I think I may have finally got it.

There comes a moment in every book when it becomes real to me.  Maybe not to anyone else, but to me.  This is the prerequisite for a book being put out into the public.

I'm not saying the book is great, just that it feels like a real story.

I have to identify with the book.  That seems obvious, but believe me -- you can write a lot of words that you think are interesting, and build a plot, and have characters -- and still be missing that.

If I had to pinpoint the moment, it's when I start to feel for the characters.  When I start to identify with them.

That happened almost immediately with The Vampire Evolution Trilogy.  I liked each of the main characters, I saw them as separate people with their own personalities.

With Faerylander, I've struggled to reach that moment.  I had to go back again and again and redefine the characters, make them more understandable and sympathetic and unique.  Much harder to go back and do that than start with recognizable characters in the first place.

But I've worked and worked at it, and I finally feel like I've achieved it.  I finally want to follow what these characters do and say.  I finally see them as real people in my mind's eye.

It also happened right away with Led to the Slaughter -- maybe because many of the characters are historical characters who really existed.  Linda says a really nice thing -- "It feels like that's the way the historical event really happened to me."

So with Faerylander, I had to go back and make Cobb an underdog and a sympathetic character.  I had to try to develop the love story between him and Lillian, and the love story between Parsons and Sandra.  I had to put the characters I care about in jeapardy.

I took out all the snark, beginning with removing the first person narration.  I beefed up the main villain (he's in three out of the first five chapters...)  and fleshed out some of the other villains.  I tried to create tension by having a timeline and characters on the track as the train bears down on them.  I tried to streamline things and make it flow forward, not sideways.  And so on.

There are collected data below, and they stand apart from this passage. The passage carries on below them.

formula  system  theory  remark  shortest distance from the molecule's Mo to an inhibitor's N [Å]  shortest distance from the molecule's O to the surface's Mo [Å]  height of the precursor's Mo above the undisturbed layer's top heavy atom [Å]  net Bader charge of the adsorbed molecule [e]
bare Mo(110)  MoO2Br2 adsorbed on a full inhibitor layer of aniline (bound by aniline → C6H6N* + ½ H2; 2.6 per nm²), 1.54 nm² cell  r2SCAN+rVV10  the adsorbed precursor has a lower state, perhaps behind a barrier; the inhibitors move aside, over an unknown barrier  2.16  1.90  1.4  -0.78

First-principles data

SnPtS<sub>4</sub> (space group #12), 2D sheet, 1 layer thick by DFT (LDA) (remark: doubtful: it includes the strain energy of another functional's geometry) => energy of formation -0.5 eV/atom
C15 YIr2 (space group Fd-3m), neutral Ir-on-Y antisite, 24-atom cell, Ir-rich by DFT-PBEsol => defect formation energy 1.4 eV
rock salt BaS (110), 9.1 Å thick by DFT-PBEsol => electron affinity 1.9 eV; vs measured: BaS (cubic, Fm-3m): electron affinity = 0.84 eV (800 K)
Cd<sub>6</sub>SSe<sub>5</sub> (space group #146), point defect Sb<sub>Cd</sub> (site 1 of 4), 1/12 substitution by DFT-r2SCAN => substitution energy 2.7 eV
NbSiAs (100) (space group #129), 7.0 Å thick by DFT-r2SCAN => density of states within about 0.2 eV of the Fermi level 0.524 states/eV per atom
Y<sub>2</sub>Al<sub>3</sub>SnSi (space group #8), point defect In<sub>Sn</sub>, 1/4 substitution by DFT-PBEsol => density of states within about 0.4 eV of the Fermi level 0.326 states/eV per atom
orthorhombic Sr<sub>2</sub>Si (010), 10.3 Å thick by HSEsol => computed band gap 0.4 eV
HfO<sub>2</sub> (100) (space group #29), 7.8 Å thick by SCAN => ionization energy 7.5 eV
ScInO<sub>3</sub> (space group #161), point defect Ti<sub>In</sub>, 1/8 substitution by DFT-PBEsol => lattice constant a 5.397 Å, lattice constant c 14.38 Å, mean distance from the doped site to its 6 nearest neighbours 2.034 Å, change in volume per atom -0.841 %
LiCuH<sub>2</sub> (110) (space group #122), 7.5 Å thick by PBE+D3(BJ) (remark: doubtful: it includes the strain energy of another functional's geometry) => surface energy 0.9 J/m2
AgBS<sub>2</sub> (space group #122), point defect Pb<sub>Ag</sub>, with 25% lead by PBEsol+D3 => computed widest gap near the Fermi level 0.740 eV, computed gap between filled and empty levels 0.000 eV
C40 NbSi2 (space group P6422), (0001) surface, 13.1 Å film by revPBE (remark: doubtful: it includes the strain energy of another functional's geometry) => surface energy 2.1 J/m2
SrCuP (space group #194) by DFT-PBEsol => lattice constant a 4.059 Å, lattice constant c 8.433 Å; vs measured: a = 4.146, c = 8.376 Å (X-ray diffraction)
ordered Mg<sub>0.25</sub>Zn<sub>0.25</sub>Cd<sub>0.5</sub>O (space group #6) by DFT-r2SCAN => density 5.621 g/cm³, mean distance to the nearest neighbour 2.026 Å, lattice constant a 5.481 Å, lattice constant b 3.397 Å, lattice constant c 6.005 Å, β of the conventional cell 90.12 °
ordered Ge<sub>0.3</sub>Si<sub>0.7</sub> (space group #8), point defect Ge<sub>Si</sub><sup>0</sup> (site 7 of 7), silicon-rich, 30 atoms/cell by PBE+rVV10L (remark: doubtful: it includes the strain energy of another functional's geometry) => defect formation energy 0.0 eV
ordered Na<sub>0.75</sub>Li<sub>0.25</sub>H (space group #221) by DFT-r2SCAN => energy of formation -0.3 eV/atom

Crystal	Space group	Functional	Slope of ln(magnetic moment) vs. ln(volume)	Bulk modulus [GPa]
CrCoGeO6	#102	r²SCAN+U	1.25	251
W3Ta4Ti4	#12	DFT (r2SCAN)	17.9	187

First-principles data

PBEsol gives ordered Sr2Si0.5Ge0.5O4 (No. 22) a mean high-frequency relative permittivity of 3.214 and a long-wavelength index of refraction (isotropic average) of 1.793. CHGNet 0.3.0 (machine-learned potential) gives C5CrSi3Ti (No. 156) (under biaxial strain of +1% in the (0001) plane) a mean atomic volume of 11.0 Å^3/atom. PET-OMat-S (machine-learned potential) predicts that HgTe3Zn2 (No. 20) has a B_0 of 39 GPa. PET-MAD-S 1.6 (machine-learned potential) gives CaGaSr (No. 129) an elastic tensor component C11 of 20.16 GPa, an elastic tensor component C12 of 29.77 GPa, an elastic tensor component C13 of 21.72 GPa, an elastic tensor component C33 of 37.98 GPa and an elastic tensor component C44 of 14.19 GPa.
Crystal	System	Theory	Rh Bader charge (ground state) [e]	Final-state partial charge on Rh from Bader analysis, including the charge of the core hole [e]
bare (111)-oriented rhodium surface	surface Rh atom (bonded to 9 Rh, and to Al of the adsorbate; level with the adsorbate-free surface's top heavy atom) beside intact adsorbed AlMe3, 1.01 nm⁻² coverage	r2SCAN on r2SCAN+rVV10 geometries	-0.41	-0.45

It's been a major overhaul, followed by major overhaul, followed by major overhaul.  Out of a 120K novel, I've probably added 50K words and tossed 75K words, and then changed my mind and brought some scenes back and ditched other things.  I've rearranged the chapters every which way.  

I've worked on the premise and plot until it finally made some sense.

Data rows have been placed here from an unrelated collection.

- amorphous silicon oxycarbide with 9% C and no H (modelled as Si42C10O64), reaction Si-O + H2 → Si-H + H-O of one molecule with one Si-O bond, at one 1.7 Å bond picked for a low transition state, with the attacked Si bonded to 3 O and 1 C, and the leaving O to 2 Si at an angle of 125° to the bond, with the molecule beside it, before it reacts: r2SCAN+rVV10 (remark: the glass is a bond-switching model) internuclear distance r between the attacked silicon and the leaving oxygen 1.70 Å, r(Si_attacked–H_mol) for the molecule's attacking atom 3.77 Å, distance d(H–H) between the molecule's attacking atom and the atom being transferred 0.75 Å, O(leaving)–H(transferred) distance 2.96 Å
- reaction of adsorbed MoO2Br2 with adsorbed H to give adsorbed MoO2Br and adsorbed HBr on Mo(110) pre-covered with 5.3 H atoms per nm², A = 1.12 nm²: harmonic transition-state theory on optB88-vdW//rev-vdW-DF2 (remark: the same calculation in rev-vdW-DF2 missed its lab check on clean surfaces' barriers; it may split as it lands; no saddle, and the path may rise further; may be too fast, as any rise to the separated fragments isn't counted) log10 of the forward rate constant in s⁻¹ at 200 °C, per site at unit coverages -12.4, log10 of the forward rate constant in s⁻¹ at 300 °C, per site at unit coverages -7.8, log10 of the forward rate constant in s⁻¹ at 400 °C, per site at unit coverages -4.5
- gaseous InMe2(NMe3), name: dimethyl(trimethylamine)indium: ωB97M-V//ωB97X-D3(BJ) √⟨r²⟩ of the excess-electron orbital at the anion's equilibrium structure 2.3 Å
- wurtzite GaN doped with 50% Sc on the cation sites, (0001) film, biaxial strain ε = -3%, one quasi-random cation arrangement in a Ga24Sc24N48 cell: DFT-r2SCAN (remark: not checked against measurements) electromechanical coupling factor kt² 5.2 %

First-principles data

Ca4YNi8Si2 (space group I41/a), (211) surface by RPBE -> adsorption energy of N by RPBE -0.87 eV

First-principles data

Within r2SCAN, VPu2Tl3S6 in C2/m is found to have a spin polarization of the current of 100 %.
Within r2SCAN+rVV10, PbTl3I5 in P212121 is found to have a m_e*[010] of 0.55 m_e, an electron effective mass along [100] of 0.83 m_e and an effective mass of electrons along the crystallographic c axis of 1.2 m_e.
Within r2SCAN+rVV10, C3H9Cl2N5 in P-1 is found to have an electron effective mass m* of 2.90 m_e.
Al3ZnPd6 in P21/m was studied in r2SCAN, where its principal component of the electric field gradient at the zinc site equals -1.47 ×10²¹ V/m², its η of the EFG at Zn equals 0.60, its magnitude of the Zn quadrupole coupling constant equals 4.34 MHz and its highest Zn NQR frequency equals 1.23 MHz.
PdTeO4 in C2/c was studied in r2SCAN, where its energy separation between the two highest valence bands equals 0.03 eV.
MoVSrO6 in P1 was studied in r2SCAN+U, where its average net Bader charge per Sr atom equals 1.71 e, its average net Bader charge per V atom equals 2.18 e, its average net Bader charge per Mo atom equals 2.89 e and its average net Bader charge per O atom equals -1.13 e.
Within r2SCAN, Na2RhF8 in C2/m is found to have an electron effective mass m* along a direction tilted 10° from the reciprocal axis a* of 30 m_e and a m_e*[010] of 45 m_e.
In3Sn in C2/m was studied in r2SCAN, where its ΔE_f equals 0.1 eV/atom.
Within r2SCAN, Y2Sc3S4 in P-3m1 is found to have a maximum ρλ over the transport axes of 24.0 ×10⁻¹⁶ Ω m².
MoKSbO5 in P21/c was studied in r2SCAN shifted to the HSE06 gap, where its static index of refraction (electronic only) equals 1.93, its electronic dielectric constant equals 3.72, its refractive index n (λ = 589 nm) equals 1.98, its birefringence Δn at long wavelengths equals 0.027, its birefringence (λ = 589 nm) equals 0.030 and its Abbe number V_d equals 23.
IrCrF6 in R-3 was studied in r2SCAN+U, where its electron effective mass m* equals 3.10 m_e.
Pd12NiMn3 in P4/mmm was studied in r2SCAN, where its DOS at the Fermi level equals 0.87 per eV per atom.
Within r2SCAN, AgPd3Ba6 in P21/m is found to have an average QTAIM atomic volume of Ba of 35.4 Å3, an average QTAIM atomic volume of Pd of 44.4 Å3 and an average QTAIM atomic volume of Ag of 48.2 Å3.
Within r2SCAN, OsAmSr2O6 in P21/c is found to have a spontaneous magnetization of 0.25 T and a Fermi-level spin polarization of 100 %.
Al3RuY2 in R-3m was studied in r2SCAN, where its real relative permittivity (n² − k²) at 633 nm equals -5.0 and its ε_2 at 633 nm equals 16.
Within HSE06, C40H34N4 in P-1 is found to have a calculated direct band gap of 1.84 eV and a calculated SOC-corrected band gap of 1.84 eV.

Last night, for the first time -- I felt like I got it.   The first 50 pages work.  That's where most of the problems were, so now I feel confident I can fix the rest

By the time I'm done, it will have been a full 3 years since I started writing something called "I'm Almost Human."  I've set it aside for months at a time, only to come back to it and try again.

That's an eternity when I can write a first draft in a few months.

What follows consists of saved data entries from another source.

First-principles data

| crystal | symmetry | case | measured | theory | result |
|---|---|---|---|---|---|
| tetragonal GdFe2B2 | I4/mmm, No. 139 | - | - | r2SCAN | formation energy per atom -0.30 eV per atom |
| tetragonal CsCuHg2Te3 | P4_2/mmc, No. 131 | - | - | r2SCAN+rVV10 | formation energy per atom -0.40 eV per atom |
| hexagonal Ba2NiGe3 | P6/mmm, No. 191 | - | - | r2SCAN | modulus of rigidity 37 GPa; E-modulus 90 GPa |
| tetragonal CsRbAt2 | P4/mmm, No. 123 | - | - | r2SCAN | mean atomic volume 49.8 Å^3/atom |
| rhombohedral MgZrN2 | R-3m, No. 166 | - | - | PBE | K_0 177 GPa |
| rhombohedral NiAuF6 | R-3, No. 148 | - | - | HSE06 | net magnetization 0.12 μB/atom |
| chalcopyrite copper aluminium disulphide | - | - | - | r2SCAN | modulus of rigidity 38 GPa; E-modulus 100 GPa |
| tetragonal NdIr6B2C | I4/mmm, No. 139 | - | - | r2SCAN+rVV10 | mass density 16.44 g cm⁻³; formation energy with respect to competing phases 115 meV per atom; electronic DOS g(E_F) 0.50 per eV per atom |
| rhombohedral Cu3BSe3 | R3c, No. 161 | - | - | r2SCAN | mass density 5.45 g cm⁻³; cohesive energy E_c 3.70 eV per atom |
| CuSnF6 | P-1 | - | volume 13.44 Å³/atom (diffraction) | PBE | mean atomic volume 14.7 Å^3/atom |
| hexagonal ScCoNiH6 | P-6m2, No. 187 | - | - | r2SCAN | mass density 4.57 g cm⁻³; cohesive energy E_c 3.29 eV per atom; electronic DOS g(E_F) 0.31 per eV per atom |
| PbLuO2F | Pnma | gap: HSE06, wavelength: 589, thickness: 500 | - | an independent-particle absorption spectrum with spin-orbit coupling (PBE, with HSE06's shift) | absorption coefficient at 589 nm with SOC 0.00 per μm |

PBEsol on r²SCAN+rVV10 geometries predicts that a free-standing slab model of the anatase (I41/amd) TiO₂ (110) surface containing 12 cation layers (with 1 H2O taken up on each face per 25 Å² cell) (remark: the same calculation in r2SCAN+rVV10 missed its lab check) has a surface energy γ (mean of both faces, relative to the crystal and free H2O at 0 K) of 0.3 J/m2 and an E_ads per H₂O on the clean slab (negative if exothermic) of -1.447 eV.
ωB97M-V//ωB97X-D3(BJ) gives gaseous GaH3(thf) (name: trihydrido(tetrahydrofuran)gallium) (remark: not checked against measurements; the ion is at best metastable) an anion VDE (anion is a weakly bound complex of fragments) of 1.18 eV.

Calculated properties

Formula, Symmetry, System, Theory, Remark, Result, experimental value
TiGe, "Pnma, no. 62", same cell size and shape as TiSi, PBEsol, -, mean density of states in a window of roughly ±0.2 eV centred on E_F 0.265 states/eV per atom, -
CuAsS, "P3̄m1, no. 164", -, optB86b-vdW, -, V/N 19.5 Å3/atom, "CuAsS (Pnma): volume = 19.35 Å³/atom (298 K, diffraction)"
hexagonal magnesium boronitride, -, +1% (112̄0) biaxial strain, r²SCAN, -, calculated E_gap 1.82 eV, -
aluminium (Al), -, +3.38% [001]/[110] shear strain, r²SCAN, -, average nearest-neighbour interatomic distance 2.791 Å; minimum first-shell coordination distance d_min of Al 2.791 Å; maximum first-shell Al–neighbour separation r_max 2.858 Å, -
AgGaSeTe, "I2₁2₁2₁, no. 24", -, HSE06, -, V/N 28.0 Å3/atom, -
Hg₂GeTe₄, "I4̄2m, no. 121", -, PBEsol+D3(BJ), doubtful: it includes the strain energy of another functional's geometry, E_f 0.05 eV atom⁻¹, -
Cs3Li3As2, R-3m, -, r²SCAN, without LO-TO splitting, highest optical phonon frequency at Γ 488 cm-1, -
In₄TeSe₂S, "Cm, no. 8", -4.5% (100) biaxial strain, r2SCAN+D3(BJ), -, a-axis length 17.84 Å; cell length b 3.880 Å; unit-cell parameter c 6.704 Å; theoretical density 5.617 g/cm^3; average nearest-neighbour interatomic distance 2.590 Å; minimum first-shell coordination distance d_min of Se 2.595 Å, -
Sc₂Ni₂Pb, "Immm, no. 71", -, HSE06, without LO-TO splitting, highest optical phonon frequency at Γ 255 cm-1, -
Ge₂BiSbS₅, "Cm, no. 8", -, PBEsol, -, V/N 23.2 Å3/atom, -
CuBiO₄, "I4̄, no. 82", -, PBEsol, without LO-TO splitting, highest optical phonon frequency at Γ 610 cm-1, -
CaGeC, "P4/nmm, no. 129", -, HSE06, -, mean density of states in a window of roughly ±0.2 eV centred on E_F 0.161 states/eV per atom, -
BaCaBeSb₂, "Cmc2₁, no. 36", -0.8% (100) biaxial strain, PBEsol, without LO-TO splitting, highest optical phonon frequency at Γ 371 cm-1, -
Ti₂MoS₄Se₂, "P6̄m2, no. 187", -, HSE06+D3(BJ), -, E_f -1.19 eV atom⁻¹, -
RbLaIn₂Cl₆, "R3, no. 146", +1.6% (101̄0) biaxial strain, LDA, -, calculated lowest direct bandgap 3.372 eV, -
SnMoS₃Te, "P3m1, no. 156", -, revTPSS, -, mean density of states in a window of roughly ±0.2 eV centred on E_F 0.127 states/eV per atom, -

We ran r²SCAN on the Mg-Pd-Cu compound MgPd2Cu2 (space group C2/m) and found that its unscreened free-electron (Drude) plasma energy is 6.59 eV, its lowest bare plasma energy over all polarisations is 6.44 eV, its −ε1/ε2 at 633 nm is 0.51, its absorptance averaged over the solar spectrum in the opaque limit is 31 %, its light transmittance τv of a 10 nm layer is 32 % and its bandwidth of hyperbolic dispersion is 0.00 eV.
We ran r²SCAN on the Mn-Pd-Ag compound MnPd2Ag (space group P4/mmm) and found that its ε″ (interband, 0.5 eV) is 43, its ε″ (interband, 0.75 eV) is 64, its ε″ (interband, 1 eV) is 39, its ε″ (interband, 1.25 eV) is 35, its ε″ (interband, 1.5 eV) is 29 and its ε″ (interband, 2 eV) is 25.
When the Ca-In compound CaIn3 (space group P63/mmc) is calculated with r²SCAN, the crystal density is 6.16 g cm⁻³.
We ran r²SCAN on MgGa2Sn2 (space group P4/mbm) and found that its R(450 nm) is 86 %, its R(550 nm) is 84 %, its R(633 nm) is 83 % and its R(650 nm) is 83 %.
We ran r²SCAN on the Zr-Rh-Zn compound Zr5Rh6Zn (space group Immm) and found that its real part of the dielectric constant at a wavelength of 633 nm is 1.6 and its imaginary permittivity ε″ at 633 nm is 12.
When the rubidium plutonium bromide RbPu2Br6 (space group P-31m) is calculated with r2SCAN+U, the ΔE_hull is 0.0 meV atom⁻¹ and the crystal density is 4.68 g cm⁻³.
When Sc5Sb2As2 (space group Cmce) is calculated with r²SCAN, the volume is 21.9 Å³ per atom.
We ran HSE06 on the lithium chromium niobium oxide Li2Cr3NbO8 (space group P63mc) and found that its computed minimum direct energy gap is 3.54 eV.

Calculated properties

## B1 InN, +0.75% uniaxial strain along [001]
r2SCAN results
cell volume per atom: 12.7 Å^3/atom
experiment: unstrained InN (P63mc): volume = 15.39 Å³/atom (diffraction)

## O4SiTi in Cmmm, #65
TASK results
reciprocal of the direction-averaged inverse hole effective mass: 1.863 m₀

## Se in P3121, #152
LDA results
calculated smallest direct gap: 0.402 eV
experiment: smallest direct gap = 1.95 eV (at an unstated temperature)

## OSZr in P-4m2, #115
PBEsol results
enthalpy of formation: -2.09 eV per atom

## MnSe3Sn in R3, #146, +2% uniaxial strain along [0001], other dimensions held
PBE results
mean distance to the closest neighbouring atom: 2.595 Å
d_min(Sn–first shell): 2.811 Å
longest Sn–neighbour distance in the first coordination sphere: 2.871 Å

## GeN4OSeSi3 in P1, #1
PBEsol0 results
calculated Eg: 5.55 eV

## PbSn in R-3m, #166, started as CuPt type
r2SCAN results
cell volume per atom: 29.4 Å^3/atom

## Se2Ti, atomically thin sheet, -3% biaxial strain in its plane
GFN1-xTB (tight binding) results
electronic density of states near the Fermi level (within about 0.2 eV): 0.601 states/eV per atom
strain energy per atom: 7.316 meV/atom
average in-plane stress (tensile positive): -1.151 N/m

It's the most work I've put into a book since my first book, Star Axe.  I worked off and on on Star Axe for five years.  I suspect I've put more real work and time into Faerylander, actually.  (I also worked my butt off on Deviltree, but again -- I don't think quite as much.)

Every book can probably be improved, again and again -- but I think Faerylander is finally ready.  So I think this will be the last rewrite.  (How many times have I said that?-- but in each of the previous cases, I always had big doubts.)

The problems that remain are somewhat inherent in the concept and probably can't be completely fixed.  But I've fixed the parts that I can.  More than this, and I'd be better off going off and writing something new...

It will take me at least the rest of the month to do the rest of the rewrite.  It's work.  I have to force myself to do it.  But when I change something and it is an obvious improvement, that does give me some motivation.  I still don't like rewriting, but I'm getting the hang of it.

I've somewhat tricked myself.  I ask myself on every paragraph if there is a telling detail or character embellishment I can add.  I ask myself on every paragraph if there is something in the way, or that isn't needed, or can be said more succinctly.  If I approach it that way -- like building a brick wall -- I can see the steady improvement.

But boy is it hard.

I'm probably still months away from putting it up for reading, but I can see it happening now.